The particle believed to have created stars and planets at the dawn of the universe is yet to be found, physicists have said.
Scientists at the CERN research centre near Geneva are hoping that 2012 could turn up traces of the Higgs Boson particle.
After intensive scrutiny of the results of more than 70 million particle collisions in CERN's Large Hadron Collider (LHC) failed to reveal the particle, CERN director-general Rolf Heuer said: "I hope the big discoveries will come next year."
He was speaking at an international conference of physicists in Grenoble, France, at which presentations of the results of research in the LHC were a key highlight.
Some CERN scientists have reported seeing strange "fluctuations" in the data gathered from the mega-velocity collisions staged in the oval-shaped LHC, although they warned these could simply be misreadings or passing phenomena.

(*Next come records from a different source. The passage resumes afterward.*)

Simulation summary

Calculations on tetragonal RuIn₃ [P4₂/mnm, No. 136] (uniaxial strain ∥ [100]: -1.6%) with MACE-MPA-0 (machine-learned potential) yield an energy relative to the unstrained cell of 2.128 meV/atom and a uniaxial stress, positive in tension of -1.850 GPa.
Calculations on cubic SrPbGe₂O₆ [Fm-3m, No. 225] (uniaxial strain ∥ [111]: +1.5%) with vdW-DF3-opt2 yield a volume of 11.5 Å³ per atom.
Calculations on cubic Ne [Fm-3m, No. 225] (at 4 GPa) with r2SCAN+D3(BJ) (remark: doubtful) yield a hole mass (harmonic mean over directions) of 3.505 m_e.
With HSE06+D3, we obtain for C5FeO5 [C2/c] (+1% biaxial strain in the (001) plane) a computed band gap of 4.90 eV.
With r²SCAN, we obtain for ZrAgAl [P-62m] a volume of 18.7 Å³ per atom.
With optPBE-vdW, we obtain for tetragonal HfTiPt₉In [I4/mmm, No. 139] a volume of 16.3 Å³ per atom.
With GGA-PBEsol, we obtain for orthorhombic PdAu₅Cu₄ [Cmmm, No. 65] a density of states within about 0.2 eV of the Fermi level of 0.280 states/eV per atom, a shear modulus (Hill average) of 45.30 GPa, a Young's modulus (Hill average) of 125.1 GPa, a Poisson's ratio (Hill average) of 0.381, a longitudinal speed of sound in a polycrystal of 3.914 km/s and a transverse speed of sound in a polycrystal of 1.716 km/s.
Calculations on orthorhombic ordered Hf₀.₅Ti₀.₅O₂ [Cmmm, No. 65] with HSE yield a computed band gap of 3.77 eV. In experiments on Hf0.5Ti0.5O2 (orthorhombic, Pbcn), the optical gap is 3.42 eV (film, annealed, indirect allowed transition, XPS Hf:Ti 0.38:0.62, optical absorption).
Calculations on B2 CoGa with GGA-PBEsol yield a volume of 11.4 Å³ per atom. In experiments on it, the volume is 11.98 Å³/atom (diffraction).
Calculations on FeCuSe3 [R-3] with TASK yield a density of states within about 0.2 eV of the Fermi level of 0.617 states/eV per atom and a largest spin moment on one atom of 2.696 μB.
Calculations on Ta4VW [C2/m] (+0.75% shear strain between [010] and [001]) with PET-OMAD-S (machine-learned potential) yield an energy relative to the unstrained cell of 0.097 meV/atom and a shear stress of 0.232 GPa.
Calculations on monoclinic Ba₂Cd₄Si₃GeO₁₄ [Pm, No. 6] with GGA-PBEsol (remark: doubtful) yield a hole mass (harmonic mean over directions) of 3.353 m_e.
With PET-MAD-S 1.6 (machine-learned potential), we obtain for tetragonal Ti₇Sb [I4/mmm, No. 139] a lowest optical phonon at the zone centre (negative if imaginary) of 116.7 cm⁻¹.
Calculations on trigonal SrLaZn₂Si₂ [P-3m1, No. 164] (+0.75% biaxial strain parallel to (0001)) with HSE yield a computed band gap of 0.00 eV.
With r²SCAN, we obtain for beta-PbO2 [P42/mnm] a formation energy of -1.00 eV per atom. When PbO2 (P42/mnm) is measured, the formation enthalpy is -277.4 kJ/mol (plattnerite, 298.15 K).
With PBEsol+DMFT, we obtain for MnFe3 [Fm-3m] a largest lasting moment of a d shell in the paramagnet of 1.895 μB and a largest instantaneous moment of a d shell of 2.662 μB.
Calculations on monoclinic C₆H₄N₂O₄ [P2₁/c, No. 14] with r2SCAN+D3(BJ) yield an electron effective mass of 2.83 electron masses.
Calculations on monoclinic La₂CoSiGe [Cm, No. 8] (uniaxial strain ∥ [100]: -2.4%) with GGA-PBEsol yield a volume of 21.6 Å³ per atom.
Calculations on Na2MnF6 [C2/m] (on the lattice of Ag2MnF6) with r²SCAN yield a largest spin moment on one atom of 2.532 μB.
Calculations on tetragonal Pd₃Zn₂In [P4/mmm, No. 123] with LDA+SOC yield a density of states within about 0.2 eV of the Fermi level of 0.392 states/eV per atom.
With r²SCAN, we obtain for rhombohedral Mn₂Ti₃GaS₈ [R-3m, No. 166] (same cell size and shape as Mn₂Cr₃GaS₈) (remark: doubtful) a bulk modulus of 93 GPa.
With r²SCAN, we obtain for tetragonal Mn₄BC [P4/mbm, No. 127] a volume of 8.4 Å³ per atom.
With HSE, we obtain for monoclinic BaTeP₂O₈ [C2/m, No. 12] a formation energy of -2.26 eV per atom.
Calculations on monoclinic Cu₂ZnSiSSe₃ [Cm, No. 8] (Cm ordered phase, 50% dissimilar pairs) with GGA-PBEsol yield a volume of 20.0 Å³ per atom.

They said it was important to avoid "discovering" the Higgs before it was found, as one researcher had done earlier this year.
The Higgs is named after British physicist Peter Higgs who said three decades back that it was the agent that turned the matter spewed out by the Big Bang 13.7 billion years ago into the mass that became the material of the known cosmos.
Some scientists worry that it may not exist at all, or not in the form suggested by Higgs and two Belgian researchers who came up with the idea at the same time in the late 1970s.
"One way or another, it or something like it has to be there, otherwise we wouldn't be here," Heuer said in 2008, just before LHC's first, aborted, $10 billion start-up.
It resumed operations successfully in March 2010.
Discovery of the Higgs would complete the essential elements of the so-called Standard Model of physics that emerged from the work of Albert Einstein and his successors early in the 20th century, and cleared the way for "New Physics".
This domain would include super-symmetry, the underpinning of string theory and the idea of parallel universes, dark matter or the hidden stuff of the cosmos, and the dark energy that is believed to be driving galaxies apart.
The vast volumes of information gathered so far from the LHC particle collisions, each effectively recreating the Big Bang and what came just after, "provide sound bases for the discoveries to come," Heuer told CERN staff at the weekend.
"Our field of physics, which focuses on rare phenomena, requires a huge volume of statistics," he said.